Return an array with the same elements as the given array, execept all `NULL` elements are replaced
by the given second argument.

#### `vec_trim_scale(NUMERIC[]) RETURNS NUMERIC[]`

Trims trailing zeros from `NUMERIC` elements, for example on the results of a `vec_to_mean()` operation.
In Postgres 13 or later the built-in [`trim_scale` function](https://www.postgresql.org/docs/13/functions-math.html)
will be applied to each array element, which adjusts the scale of each numeric such that trailing zeros are
dropped. For Postgres 12 or older a polyfill implementation of that function is used.

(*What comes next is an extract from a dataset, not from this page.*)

HSE06 gives S vacancy in Dy2OS2 (P21/c) (site 4e at 0.42 0.22 0.47) (remark: further charges may be stable; 4f levels left out) a charge-state transition level (+2/+1) referenced to the VBM of 2.16 eV, a charge-state transition level (+2/+1) under the CBM of 1.39 eV, a charge-state transition level (+1/0) referenced to the VBM of 2.75 eV and a charge-state transition level (+1/0) under the CBM of 0.79 eV.

DD-RSH-CAM gives Mg$_{Sc}$ in scandium tantalate (ScTaO$_{4}$) (Pnc2, #30) (remark: further charges may be stable) a charge-state transition level (+1/0) referenced to the VBM of 1.50 eV, a charge-state transition level (+1/0) under the CBM of 4.86 eV, a charge-state transition level (0/-1) referenced to the VBM of 1.89 eV and a charge-state transition level (0/-1) under the CBM of 4.47 eV.

r2SCAN+rVV10 with HSE06 band edges predicts that H$_{i}$ in AgCuInGaTe$_{4}$ (I$\bar{4}$, #82) has a charge-state transition level (+1/-1) referenced to the VBM of 0.57 eV and a charge-state transition level (+1/-1) under the CBM of 0.53 eV.

HSE06 gives F$_{O}$ in Na$_{2}$MgSi$_{5}$O$_{12}$ clinopyroxene (4g (0.19, 0.49, 0.9)) a charge-state transition level (+1/-1) referenced to the VBM of 5.74 eV and a charge-state transition level (+1/-1) under the CBM of 1.26 eV.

#### `vec_without_outliers(ANYARRAY, ANYARRAY, ANYARRAY) RETURNS ANYARRAY`

Useful to trim down the inputs to the other functions here.
You pass it three arrays all of the same length and type.
The first array has the actual values.
The second array gives the minimum amount allowed in each position;
the third array, the maximum.
The function returns an array where each element is either the input value
(if within the min/max)
or `NULL` (if an outlier).
You can include `NULL`s in the min/max arrays to indicate an unbounded limit there,
or pass a simple `NULL` for either to indicate no bounds at all.


Testing
-------

These tests follow the [PGXS and `pg_regress` framework](https://www.postgresql.org/docs/current/extend-pgxs.html) used for Postgres extensions, including Postgres's own contrib package. To run the tests, first install the extension somewhere then say `make installcheck`. You can use standard libpq envvars to control the database connection, e.g. `PGPORT=5436 make installcheck`.


Limitations/TODO
----------------

- Lots of functions are still left to implement:

  - `vec_to_min_max`
  - `vec_to_median`
  - `vec_to_mode`
  - `vec_to_percentile`
  - `vec_to_percentiles`
  - `vec_to_skewness`
  - `vec_to_kurtosis`


Author
------

Paul A. Jungwirth


Benchmarks
----------

You can get the same behavior as this extension by using `UNNEST` to break up the input arrays,
and then `array_agg` to put the results back together.
But these benchmarks show that `aggs_for_vecs` functions are 9-10 times faster:

| function          |      SQL      | `aggs_for_vecs` |
|:------------------|--------------:|----------------:|
| `vec_to_min`      |    14150.7 ms |      1468.14 ms |
| `vec_to_max`      |    14062.4 ms |      1549.66 ms |
| `vec_to_mean`     |    14341.5 ms |      1586.62 ms |
| `vec_to_var_samp` |    14196.7 ms |      1578.92 ms |